As is often the case with early-week puzzles, I didn't know what the theme was while I was solving, but now that I understand it, I like it. It's absurd and goofy, and, well, that's often enough for me. QUESTIONTHEDUCK (36A: Try to find out what's what at a pond?) made me laugh. Not "out loud," but still, I think I might have exhaled slightly harder through my nose. Does that count as "out loud?" I guess it was audible, within a certain radius...

In non-theme fill, I started entering "U.S.S.R." for 1A: Letters on Soyuz rockets (CCCP), but caught myself before I had even finished, and put in the correct answer. After that, almost everything went right in until I got a little more than halfway down. TEFLON (44A: Polytetrafluoroethylene, commercially) took a few crosses, and the same is true for ALTER (48D: Take up or let out).

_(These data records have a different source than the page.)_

Machine-learning estimates, not calculations

crystal, functional, remark, work of separation per unit area [J/m2]
orthorhombic molybdenum diphosphide (010) on top of ε-GaSe(0001), ML-r²SCAN+rVV10, this method failed a lab check: work of separation, 0.3
orthorhombic LaRh(010) on top of defect chalcopyrite zinc indium selenide (001), ML-r²SCAN+rVV10, this method failed a lab check: work of separation, 1.9
Fm-3m Co(100) on P6/mmm YSi2(10-10), ML-r²SCAN+rVV10, -, 3.8
orthorhombic platinum digermanide (110) on top of hexagonal Zr5Al3C(0001), ML-r²SCAN+rVV10, -, 3.3
cubic ScPt(110) on top of rhombohedral nickel(II) sulfide (11-20), ML-r²SCAN+rVV10, -, 2.2
CsCl-type LiTl(110) on top of tetragonal tungsten disilicide (001), ML-r²SCAN+rVV10, -, 1.8
cubic LaPt2(100) on top of orthorhombic copper antimony disulfide (001), ML-r²SCAN+rVV10, this method failed a lab check: work of separation, 2.3
cubic Sc4C3(100) on top of B1 sodium iodide (100), ML-r²SCAN+rVV10, -, 0.6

Machine-learning estimates, not calculations

With ML-predicted HSE06, we obtain for Ca on Ga's site next to Mg on Ga's site in monoclinic Ga2O3 a reaction energy gain for Ca_Ga(+1) + Mg_Ga(0) → Ca_Ga–Mg_Ga(+1) of 0.72 eV.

Calculated results with some random noise added

Q: What does approximate HSE06 give for Mg in place of one Si atom beside a Hf_Si substitution in β-Si3N4 (remark: the host may rearrange around Hf_Si–Mg_Si(+1))?
A: The binding energy (positive if they attract) (Hf_Si(0) + Mg_Si(0) + h⁺ → Hf_Si–Mg_Si(+1)) is 0.75 eV.

Task: estimate the approximate HSE06 result for Al on Hf's site next to N on O's site in o-HfO2 (space group Pca21).
Answer: energy released by the reaction Al_Hf(-1) + N_O(+2) → Al_Hf–N_O(+1) 1.55 eV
Surrogate-model predictions

Crystal  Case  Method  Pairing energy for n-type limit, E<sub>F</sub> = E<sub>c</sub> (> 0 is attractive) [eV]
monoclinic HfO<sub>2</sub>  C<sub>O</sub>–K<sub>i</sub> complex  ML-estimated HSE06  0.49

Machine-learning estimates, not calculations

## Au(111) deposited on B-terminated CuAl2-structured Mo2B(001)
estimated r²SCAN+rVV10 results
remark: this method has passed no lab check, and failed one on pairs that react
work of separation: 2.79 J m⁻²

## P21/m TaSe3(001) on Pm-3m MgAg(110)
estimated r²SCAN+rVV10 results
work of separation: 1.2 J m⁻²

## Ga(010) deposited on B-terminated aluminium diboride-structured HfB2(0001)
estimated r²SCAN+rVV10 results
remark: this method has passed no lab check, and failed one on pairs that react
work of separation: 2.99 J m⁻²

## Pm-3m HfRu(100) on F-43m AlSb(110)
estimated r²SCAN+rVV10 results
remark: this method failed a lab check: work of separation
work of separation: 3.4 J m⁻²

## cubic PbSe(100)/rhombohedral KLaTe2(10-14) stack
estimated r²SCAN+rVV10 results
work of separation: 0.46 J m⁻²

## cubic ScAs(100)/cubic GaAs(110) stack
estimated r²SCAN+rVV10 results
remark: this method failed a lab check: work of separation
work of separation: 0.85 J m⁻²

## orthorhombic AlO2H(100)/rhombohedral LaAlO3(11-20) stack
estimated r²SCAN+rVV10 results
work of separation: 1.33 J m⁻²

## C2/m AlNbO4(110) on Fm-3m SrSe(100)
estimated r²SCAN+rVV10 results
work of separation: 0.66 J m⁻²

## Fm-3m Al(111) on Fm-3m HoN(100)
estimated r²SCAN+rVV10 results
remark: this method failed a lab check: work of separation
work of separation: 1.53 J m⁻²

## Ir(001) deposited on B-terminated CuAl2-structured Mo2B(001)
estimated r²SCAN+rVV10 results
remark: this method has passed no lab check, and failed one on pairs that react
work of separation: 5.52 J m⁻²

## trigonal Ag2F(01-11)/cubic MgPd(110) stack
estimated r²SCAN+rVV10 results
work of separation: 2.14 J m⁻²

## double perovskite Ca3WO6(001)/cubic KNiF3(100) stack
estimated r²SCAN+rVV10 results
work of separation: 2.08 J m⁻²

## tetragonal NbRu(101)/hexagonal LiPd(10-10) stack
estimated r²SCAN+rVV10 results
work of separation: 3.79 J m⁻²

## monoclinic Nb2Se(100)/cubic Mo3Ge(111) stack
estimated r²SCAN+rVV10 results
work of separation: 2.82 J m⁻²

## CuPd(110) deposited on TiSi2(111) (C54 type)
estimated r²SCAN+rVV10 results
remark: this method has passed no lab check, and failed one on pairs that react
work of separation: 3.35 J m⁻²

## face-centered cubic Rh(110)/orthorhombic Ag2O3(010) stack
estimated r²SCAN+rVV10 results
remark: this method failed a lab check: work of separation
work of separation: 4.28 J m⁻²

Favorite clue, and best of the week, so far - 35D: It's all around you (SKIN). Eeewwwww! So gross, but so good. Also, speaking of the body, I thought it was a good clue for ULNA today (14A: Fifth-longest bone in the human body). 15A: One navigating the web? (SPIDER) was cute.

You might be interested to hear that I looked up "swab" as used in DECKTHESWAB (56A: Kayo Popeye?). It is slang for sailor, of course, and it's not far from "synecdoche." Heh. I've heard "swabbie" more often, but my "work" dictionary (a gift from Frannie when I got my new job!) says that "swabbie" can be used for anyone enlisted in the U.S. Navy, and that "swab" is specifically for a sailor. I don't know about that, but I guess I'll have to take Webster's word for it. And I suppose "Kiltie" can be used for any Scot? (2D: Kiltie's group (CLAN)). Webster does not agree. The only definitions they give are "n. 1. A flap of fringed and, sometimes, perforated leather extending from and folding back over the top end of the vamp of a shoe 2. A shoe with such a flap." I'll have to try that when we go to Scotland in a few months. "Hey Kiltie, got any scotch for me?"

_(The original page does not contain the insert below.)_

Estimated by a model fitted to DFT

A single Y atom replacing Hf as a nearest neighbour of a single S atom replacing O in polar orthorhombic HfO2 was studied in estimated HSE06, where its pair binding energy (S_O(-1) + Y_Hf(-1) → S_O–Y_Hf(-2)) equals 0.03 eV.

Not perfect (STANDEE is poor), but fun enough.

- Horace


  1. 13:07. Cece took first crack at the puzzle on this, her 13th birthday, and handed it over to me after about 6 minutes with a few entries put in. Funnily enough, she had entered STANDEE. She also got DEFROSTS, ECHO, DES, ZEE. She also suggested ULNA but did not have the courage of her convictions to put it in. She wanted "Ooh la la" for ETVOILA, and I think she gets partial credit for that.

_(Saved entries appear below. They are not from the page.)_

Approximate values: calculated results with some random noise added.

The approximate HSE06 result for the energy of segregation to the interface from within Si₀.₇₅Ge₀.₂₅ of Se_Ge or Se_Si at the interface between Si and the Si₀.₇₅Ge₀.₂₅(001) substrate (1.66×10¹⁴ atoms/cm²) (remark: the alloy is an ordered stand-in) is 0.03 eV.
As for Be in place of Ge or Si at the interface of Si0.5Ge0.5 on Si(110) (1.19×10¹⁴ per cm²) (remark: the alloy is an ordered stand-in), the dopant segregation energy (interface minus Si bulk) with approximate HSE06 comes out at -0.6 eV.
At the approximate r²SCAN level, the dopant segregation energy (interface minus Si bulk) for Sb incorporated on Ge or Si sites at the boundary between the Si₀.₇₅Ge₀.₂₅ layer and the underlying Si(110) (1.19×10¹⁴ atoms/cm²) (remark: the alloy is an ordered stand-in) is -0.02 eV.
In this work, the dopant segregation energy (interface minus Ge bulk) for the GaAs/Ge(110) heterojunction with Sb replacing an interfacial Ge atom (1.46×10¹⁴ atoms/cm²) at the approximate r²SCAN level is -0.06 eV.
Approximate r²SCAN energy of segregation to the interface from within GaAs for Sc in place of Ga or In at the interface of In0.25Ga0.75As on GaAs(001) (0.78×10¹⁴ per cm²): about -0.28 eV.
The approximate r²SCAN result for the energy of segregation to the interface from within In₀.₅Ga₀.₅P of Mn_Al, Mn_Ga or Mn_In at the In₀.₅Al₀.₅P/In₀.₅Ga₀.₅P(001) interface (1.55×10¹⁴ atoms/cm²) is 0.04 eV.
With exchange and correlation described by approximate HSE06, the dopant segregation energy (interface minus Si bulk) for Tl_Ge or Tl_Si at the interface between Si and the Si₀.₇₅Ge₀.₂₅(001) substrate (1.66×10¹⁴ atoms/cm²) (remark: the alloy is an ordered stand-in) is -0.24 eV.
The approximate r²SCAN functional places the energy of segregation to the interface from within Si₀.₅Ge₀.₅ for Bi incorporated on Ge or Si sites at the boundary between the Si₀.₅Ge₀.₅ layer and the underlying Si(110) (0.6×10¹⁴ atoms/cm²) (remark: the alloy is an ordered stand-in) at 0.1 eV.
Density functional theory with approximate r²SCAN puts the energy of segregation to the interface from within GaAs for O in place of As at the interface of AlAs on GaAs(001) (1.56×10¹⁴ per cm²) (remark: a nearly equal site gives another shift) at about -1.02 eV.
Estimated energy of segregation to the interface from within AlAs for Al- or Ga-site B at the AlAs-on-GaAs(001) interface (1.56×10¹⁴ atoms/cm²) (approximate HSE06): -0.2 eV.
When Al- or Ga-site B at the AlAs-on-GaAs(001) interface (0.78×10¹⁴ atoms/cm²) is treated with approximate r²SCAN, the energy of segregation to the interface from within GaAs is about 0.04 eV.
Within approximate HSE06, the energy of segregation to the interface from within GaAs for Al₀.₅Ga₀.₅As on (001) GaAs with Sb substitution for As at the interface (1.56×10¹⁴ atoms/cm²) comes to about 0.02 eV.
The approximate r²SCAN value of the energy of segregation to the interface from within GaAs for In₀.₂₅Ga₀.₇₅As on (001) GaAs with Te substitution for As at the interface (0.78×10¹⁴ atoms/cm²) is -0.09 eV.
For the Si₀.₇₅Ge₀.₂₅/Si(001) heterojunction with F incorporated interstitially at the interface (1.69×10¹⁴ atoms/cm²) (remark: the alloy is an ordered stand-in), we find the approximate r²SCAN dopant segregation energy (interface minus Si bulk) to be -0.1 eV.
Approximate r²SCAN predicts the energy of segregation to the interface from within GaAs for Al₀.₅Ga₀.₅As on GaAs(001) with H incorporated interstitially at the interface (1.56×10¹⁴ atoms/cm²) to be about -0.1 eV.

    I like the theme a great deal. Like you, Horace, I didn't get the theme until I had four of the five entered. Somehow, DECKTHESWAB was enough. I like BOOKSTHECOOK for the cleverness of switching a plural noun for a third person singular verb. Some might nitpick that the other four did not do that, but I don't care.

  2. 11:05
    I liked SPOOK (13D Bogeyman) as well as being reminded of ENCARTA which I used only rarely. I remember that it took up quite a bit of room on the old 8086s and 8088s; not really worth it. But it didn't interfere too much with speed since the dial-up wasn't too fast regardless. I thought that STANDEE was terrible, but always enjoy one of its crosses: ALICE. Good theme and fun puzzle. I don't like them when they're too difficult or time-consuming.